June 5, 2010 7:20 AM   Subscribe

Ant curiosity: How far can an ant get from its home and still find its way back?

Ants seem to have a pretty wide range, based on the unwanted activity in my house, but is it measured in feet? Yards? Miles? Do they have a homing instinct? A navigational ability? I'm always curious when I pitch an ant out of my kitchen, out of my car, off my shoe while walking down the block, if I've doomed the ant (no great loss there), or if he's just in for a long walk home. Any Mefites out there who know this stuff?
posted by Ys to Science & Nature (7 answers total) 9 users marked this as a favorite
 
You might find this NPR segment interesting.
posted by alligatorman at 7:24 AM on June 5, 2010


I know that ants follow chemical trails that they leave one another so if you carry an ant far away from the trail then it would have difficulty finding the trail. I know that carpenter ants have a range that can cover several hundred yards with a central colony and satellite colonies like spokes on a wheel.

If this questions develops into an obsession with ants you can always read E.O. Wilson's book "The Ants".
posted by Quizicalcoatl at 7:44 AM on June 5, 2010


I came here to rec the magnificent EO Wilson as the authority on all things anty but I see I have been beaten to the punch.
posted by elizardbits at 7:50 AM on June 5, 2010


According to this article in the LA Times from last week, Argentine ants form very large colonies of ants, and if you dropped off an Argentine ant from LA in San Diego, it would just join in with the Argentine ants there; the "California Large" argentine ant colonly stretches from San Francisco down to below the Mexican border.

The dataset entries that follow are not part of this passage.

Relaxed structures from a DFT study of Ta on Rh's site at the coherent twin boundary on (111) in Rh (Fm-3m)

They can include metastable forms and reference structures, such as a clean host or a free molecule. Learned potentials proposed many of the starting structures, and made any amorphous part.

A guest at one site (Rh191Ta), relaxed in r2SCAN:
192
Lattice="8.0634 -4.6554 0 0 9.3109 0 0 0 35.1183" pbc="T T T"
Rh 5.376 -3.104 2.187
Rh 1.345 -0.774 2.185
Rh 4.031 -0.774 2.185
Rh 6.717 -0.774 2.185
Rh 0.002 1.552 2.185
Rh 2.688 1.552 2.194
Rh 5.374 1.552 2.185
Rh 1.345 3.878 2.185
Rh 4.031 3.878 2.185
Rh 6.722 3.881 2.185
Rh 0 6.207 2.187
Rh 2.688 6.204 2.185
Rh 6.724 -3.875 4.385
Rh 5.37 -1.55 4.385
Rh 8.046 -1.542 4.356
Rh 1.345 0.777 4.389
Rh 4.03 0.777 4.389
Rh 6.715 0.78 4.385
Rh 2.688 3.102 4.389
Rh 5.393 3.113 4.356
Rh 1.342 5.426 4.385
Rh 4.033 5.426 4.385
Rh 2.688 7.739 4.356
Rh 0.006 7.76 4.385
Rh 6.72 -2.326 6.572
Rh 2.688 0.003 6.586
Rh 5.377 -0.001 6.574
Rh 8.062 -0.002 6.572
Rh 1.346 2.326 6.586
Rh 4.029 2.326 6.586
Rh 6.719 2.33 6.572
Rh 2.688 4.657 6.574
Rh 5.377 4.654 6.572
Rh 8.062 4.654 6.574
Rh 1.346 6.982 6.572
Rh 4.03 6.982 6.572
Rh 5.376 -3.104 8.777
Rh 8.06 -3.107 8.777
Rh 4.037 -0.777 8.777
Rh 6.721 -0.777 8.777
Rh 5.379 1.548 8.777
Ta 2.688 1.552 8.777
Rh 1.345 3.884 8.777
Rh 4.03 3.884 8.777
Rh 6.718 3.879 8.777
Rh 0 6.207 8.777
Rh 2.688 6.209 8.777
Rh 1.339 8.534 8.777
Rh 6.72 -2.326 10.983
Rh 2.688 0.003 10.968
Rh 5.377 -0.001 10.981
Rh 8.062 -0.002 10.983
Rh 1.346 2.326 10.968
Rh 4.029 2.326 10.968
Rh 6.719 2.33 10.983
Rh 2.688 4.657 10.981
Rh 5.377 4.654 10.983
Rh 8.062 4.654 10.981
Rh 1.346 6.982 10.983
Rh 4.03 6.982 10.983
Rh 6.724 -3.875 13.169
Rh 5.37 -1.55 13.169
Rh 8.046 -1.542 13.199
Rh 1.345 0.777 13.165
Rh 4.03 0.777 13.165
Rh 6.715 0.78 13.169
Rh 2.688 3.102 13.165
Rh 5.393 3.113 13.199
Rh 1.342 5.426 13.169
Rh 4.033 5.426 13.169
Rh 2.688 7.739 13.199
Rh 0.006 7.76 13.169
Rh 5.376 -3.104 15.368
Rh 1.345 -0.774 15.37
Rh 4.031 -0.774 15.37
Rh 6.717 -0.774 15.369
Rh 0.002 1.552 15.37
Rh 2.688 1.552 15.36
Rh 5.374 1.552 15.37
Rh 1.345 3.878 15.37
Rh 4.031 3.878 15.37
Rh 6.722 3.881 15.369
Rh 0 6.207 15.368
Rh 2.688 6.204 15.369
Rh 4.032 -2.328 17.564
Rh 6.719 -2.328 17.564
Rh 2.688 0.001 17.562
Rh 5.377 -0.001 17.558
Rh 1.345 2.327 17.562
Rh 4.031 2.327 17.562
Rh 6.72 2.328 17.564
Rh 0 4.656 17.564
Rh 2.688 4.658 17.558
Rh 5.376 4.656 17.564
Rh 8.062 4.654 17.558
Rh 1.344 6.983 17.564
Rh 6.72 -3.88 19.756
Rh 2.688 -1.551 19.757
Rh 5.376 -1.552 19.756
Rh 1.345 0.777 19.757
Rh 4.031 0.777 19.757
Rh 6.719 0.776 19.756
Rh 0 3.103 19.757
Rh 2.688 3.102 19.757
Rh 5.375 3.103 19.757
Rh 1.344 5.431 19.756
Rh 4.032 5.431 19.756
Rh 0 7.759 19.756
Rh 5.376 -3.104 21.952
Rh 1.344 -0.776 21.951
Rh 4.032 -0.776 21.951
Rh 6.719 -0.776 21.95
Rh 0 1.552 21.951
Rh 2.688 1.552 21.954
Rh 5.376 1.552 21.951
Rh 1.344 3.88 21.951
Rh 4.032 3.88 21.951
Rh 6.72 3.88 21.95
Rh 0 6.207 21.952
Rh 2.688 6.207 21.95
Rh 4.032 -2.328 24.138
Rh 6.72 -2.328 24.138
Rh 0 0 24.138
Rh 2.688 0 24.138
Rh 5.376 0 24.138
Rh 1.344 2.328 24.138
Rh 4.032 2.328 24.138
Rh 6.719 2.328 24.138
Rh 0 4.655 24.138
Rh 2.688 4.656 24.138
Rh 5.376 4.655 24.138
Rh 1.344 6.983 24.138
Rh 6.719 -3.879 26.336
Rh 2.688 -1.552 26.336
Rh 5.376 -1.552 26.336
Rh 1.344 0.776 26.336
Rh 4.031 0.776 26.336
Rh 6.72 0.776 26.336
Rh 0 3.104 26.336
Rh 2.688 3.103 26.336
Rh 5.376 3.104 26.336
Rh 1.344 5.432 26.336
Rh 4.032 5.432 26.336
Rh 0 7.759 26.336
Rh 4.032 -2.328 28.535
Rh 6.72 -2.328 28.535
Rh 0 0 28.535
Rh 2.688 0 28.535
Rh 5.376 0 28.535
Rh 1.344 2.328 28.535
Rh 4.032 2.328 28.535
Rh 6.719 2.328 28.535
Rh 0 4.655 28.535
Rh 2.688 4.656 28.535
Rh 5.376 4.655 28.535
Rh 1.344 6.983 28.535
Rh 5.376 -3.104 30.721
Rh 1.344 -0.776 30.722
Rh 4.032 -0.776 30.722
Rh 6.719 -0.776 30.722
Rh 0 1.552 30.722
Rh 2.688 1.552 30.719
Rh 5.376 1.552 30.722
Rh 1.344 3.88 30.722
Rh 4.032 3.88 30.722
Rh 6.72 3.88 30.722
Rh 0 6.207 30.721
Rh 2.688 6.207 30.722
Rh 6.72 -3.88 32.917
Rh 2.688 -1.551 32.916
Rh 5.376 -1.552 32.917
Rh 1.345 0.777 32.916
Rh 4.031 0.777 32.916
Rh 6.719 0.776 32.917
Rh 0 3.103 32.916
Rh 2.688 3.102 32.916
Rh 5.375 3.103 32.916
Rh 1.344 5.431 32.917
Rh 4.032 5.431 32.917
Rh 0 7.759 32.917
Rh 4.032 -2.328 35.109
Rh 6.719 -2.328 35.109
Rh 2.688 0.001 35.111
Rh 5.377 -0.001 35.114
Rh 1.345 2.327 35.111
Rh 4.031 2.327 35.111
Rh 6.72 2.328 35.109
Rh 0 4.656 35.109
Rh 2.688 4.658 35.114
Rh 5.376 4.656 35.109
Rh 8.062 4.654 35.114
Rh 1.344 6.983 35.109

A guest at one site (Rh191Ta), relaxed in r2SCAN:
192
Lattice="8.0634 -4.6554 0 0 9.3109 0 0 0 35.1183" pbc="T T T"
Rh 5.361 -3.095 2.163
Rh 1.342 -0.775 2.19
Rh 4.027 -0.772 2.19
Rh 6.718 -0.782 2.19
Rh 0 1.55 2.19
Rh 2.702 1.56 2.163
Rh 5.381 1.554 2.19
Rh 1.345 3.874 2.19
Rh 4.036 3.883 2.19
Rh 6.721 3.881 2.19
Rh 0 6.191 2.163
Rh 2.682 6.209 2.19
Rh 6.721 -3.88 4.386
Rh 2.689 -1.552 4.389
Rh 5.373 -1.552 4.387
Rh 1.342 0.775 4.386
Rh 4.033 0.779 4.387
Rh 6.721 0.773 4.387
Rh 0 3.104 4.389
Rh 2.691 3.104 4.387
Rh 5.375 3.103 4.389
Rh 1.342 5.429 4.387
Rh 4.03 5.434 4.387
Rh 0 7.761 4.386
Rh 4.032 -2.328 6.577
Rh 6.724 -2.336 6.577
Ta 0 0 6.613
Rh 2.679 0 6.577
Rh 5.376 0 6.578
Rh 1.34 2.32 6.577
Rh 4.031 2.328 6.577
Rh 6.724 2.335 6.577
Rh 0 4.656 6.577
Rh 2.688 4.655 6.578
Rh 5.385 4.656 6.577
Rh 1.339 6.991 6.577
Rh 5.374 -3.103 8.782
Rh 1.364 -0.787 8.785
Rh 4.035 -0.776 8.779
Rh 6.718 -0.773 8.779
Rh 5.374 1.549 8.779
Rh 0 1.575 8.785
Rh 2.689 1.553 8.782
Rh 1.346 3.882 8.779
Rh 4.028 3.88 8.779
Rh 6.7 3.868 8.785
Rh 0 6.206 8.782
Rh 2.689 6.204 8.779
Rh 4.029 -2.326 10.985
Rh 6.713 -2.329 10.988
Rh 0 0 10.978
Rh 2.69 0.006 10.988
Rh 5.376 0 10.985
Rh 1.35 2.326 10.988
Rh 4.035 2.329 10.985
Rh 6.724 2.323 10.988
Rh 0 4.652 10.985
Rh 2.688 4.655 10.985
Rh 5.374 4.662 10.988
Rh 1.339 6.978 10.988
Rh 6.72 -3.88 13.169
Rh 2.687 -1.551 13.171
Rh 5.374 -1.551 13.173
Rh 1.343 0.776 13.169
Rh 4.034 0.777 13.173
Rh 6.72 0.774 13.173
Rh 0 3.103 13.171
Rh 2.69 3.105 13.173
Rh 5.376 3.104 13.171
Rh 1.344 5.429 13.173
Rh 4.03 5.433 13.173
Rh 0 7.76 13.169
Rh 5.376 -3.104 15.367
Rh 1.344 -0.776 15.366
Rh 4.032 -0.776 15.366
Rh 6.72 -0.776 15.366
Rh 0 1.551 15.366
Rh 2.688 1.552 15.367
Rh 5.375 1.552 15.366
Rh 1.344 3.88 15.366
Rh 4.031 3.879 15.366
Rh 6.72 3.88 15.366
Rh 0 6.207 15.367
Rh 2.688 6.207 15.366
Rh 4.032 -2.328 17.56
Rh 6.72 -2.328 17.561
Rh 0 0 17.561
Rh 2.688 0 17.561
Rh 5.376 0 17.56
Rh 1.344 2.327 17.561
Rh 4.032 2.328 17.56
Rh 6.72 2.328 17.561
Rh 0 4.655 17.56
Rh 2.688 4.655 17.56
Rh 5.376 4.656 17.561
Rh 1.344 6.983 17.561
Rh 6.72 -3.88 19.755
Rh 2.688 -1.552 19.754
Rh 5.376 -1.552 19.754
Rh 1.344 0.776 19.755
Rh 4.032 0.776 19.754
Rh 6.719 0.776 19.754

The wikipedia article on Argentine Ants suggests that new research shows that the "California large" colony is part of a mega-colony of ants including one along the west part of Japan and another stretching 3700 miles along the Mediteranean coast.
posted by GregorWill at 8:32 AM on June 5, 2010 [4 favorites]


I was recently wondering this about snails.

But concerning ants: different species use different combinations of visual, magnetic, distance, slope, and chemical clues. You ought to know your ant's species before you try to make a guess about how it will fare on its return journey.
posted by pracowity at 4:13 PM on June 5, 2010


If it's any house, these are small black Virginia (US) ants. They're probably around 1/8th of an inch in length at the most (small enough you can't really see any detail), and only rarely bite.
posted by Ys at 4:47 PM on June 5, 2010


Thanks y'all! I may not know about my ants specifically, but that was some really cool info!